Uncertainty before the EU Referendum could lead to fewer house sales and reduce the number of new homes being built warns Knight Frank - and a clear ‘Remain’ would allow the market “to recover any lost ground relatively quickly.”
“Despite the resilience of the market to date, experience from the 2014 Scottish Referendum shows that we ought to expect a slowdown in housing market activity as we get closer to the poll date” warns Knight Frank’s Global Head of Research, Liam Bailey.
Whilst the recent slump in the value of the Pound may help make Prime Central London property more attractive to wealthy overseas buyers, Bailey says: “There is no doubt a clear ‘Remain’ vote would remove immediate economic uncertainty and market activity might be expected to recover lost ground relatively rapidly - this was certainly the experience in Scotland referendum.”

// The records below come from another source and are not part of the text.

Calculated properties

When Hf2Pd3Zn (P4mm) is calculated with r2SCAN meta-GGA, the ρλ along the worst axis is 37.0 ×10⁻¹⁶ Ω m².
When Ba2Pt6ZnGe (C2/m) is calculated with r2SCAN meta-GGA, the ρλ along the worst axis is 68.3 ×10⁻¹⁶ Ω m².
We ran r2SCAN meta-GGA on Ti2Pd2Zn3 (C2/m) and found that its ρλ along the worst axis is 29.3 ×10⁻¹⁶ Ω m².
We ran r2SCAN meta-GGA on CaAu2Al2 (I4/mmm) and found that its ρλ along the worst axis is 15.3 ×10⁻¹⁶ Ω m².
When HfZrTiNi3PdAs4 (Pm) is calculated with r2SCAN meta-GGA, the ρλ along the worst axis is 160 ×10⁻¹⁶ Ω m².
We ran r2SCAN meta-GGA on ScTiP (Pnma) and found that its ρλ along the worst axis is 67.6 ×10⁻¹⁶ Ω m².
We ran r2SCAN meta-GGA on Sc3S2 (R-3m) and found that its ρλ along the worst axis is 28.6 ×10⁻¹⁶ Ω m² and its transport spin polarisation is 30 %.
We ran r2SCAN meta-GGA on CaRhAl4 (Pmma) and found that its ρλ along the worst axis is 29.6 ×10⁻¹⁶ Ω m².
When Hf5RuRh4 (P4/mmm) is calculated with r2SCAN meta-GGA, the ρλ along the worst axis is 9.69 ×10⁻¹⁶ Ω m².
We ran r2SCAN meta-GGA on Zr3NiGe3 (C2/m) and found that its ρλ along the worst axis is 31.8 ×10⁻¹⁶ Ω m².
We ran r2SCAN meta-GGA on MoPd4Au (Pmmm) and found that its ρλ along the worst axis is 18.4 ×10⁻¹⁶ Ω m².
When Rh3CuB2 (Ibam) is calculated with r2SCAN meta-GGA, the ρλ along the worst axis is 13.7 ×10⁻¹⁶ Ω m².
When Y3RhSi2 (Pnma) is calculated with r2SCAN meta-GGA, the ρλ along the worst axis is 104 ×10⁻¹⁶ Ω m² and the transport spin polarisation is 25 %.
When Ni2MnPtO8 (P2/m) is calculated with r²SCAN+U, the ρλ along the worst axis is 49.6 ×10⁻¹⁶ Ω m² and the transport spin polarisation is 100 %.
When Y2MgRh4Ge3 (P-4m2) is calculated with r2SCAN meta-GGA, the ρλ along the worst axis is 19.1 ×10⁻¹⁶ Ω m².
We ran r2SCAN meta-GGA on ZnAl3 (Cmmm) and found that its ρλ along the worst axis is 6.77 ×10⁻¹⁶ Ω m².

First-principles data

compound & space group & method & remark & result \\
\hline
Y₂MnPt₃Si₄ & P4̄m2, tetragonal & r2SCAN meta-GGA & metallic, and in good metals electrons carry most of the heat & bulk-to-shear modulus ratio 2.38; speed of sound (longitudinal) 5.03 km/s; transverse elastic wave velocity vt 2.61 km/s; vm 2.92 km/s; Debye temperature 338 K; minimum lattice contribution to the thermal conductivity 0.86 W/(m·K) \\
Nd₃Mn₄Sn₄ & Immm, orthorhombic & r2SCAN meta-GGA & - & Nd 5d partial density of states at the Fermi level per eV per Nd atom 0.81; Mn 3d partial density of states at the Fermi level per eV per Mn atom 0.50; Sn 5s partial density of states at the Fermi level per eV per Sn atom 0.011; Sn 5p partial density of states at the Fermi level per eV per Sn atom 0.14 \\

He says a ‘Leave’ vote would necessarily require a period of negotiation to establish the UK’s new relationship with the EU. “During this period it would be fair to assume the uncertainty would continue to influence investment decisions for businesses and individuals, particularly if the question of Scottish independence is raised again.”
Bailey accepts that the current market conditions - with demand outstripping supply - would probably not change in the short run whatever the result and that the effects of Brexit or Remain on the mainstream market may be relatively limited.
However, in a market comment issued by the agency, Bailey says: “An analysis of whether leaving the EU will result in a slow decline in the UK economy or herald a new expansionary future is well beyond the ambitions of this paper.”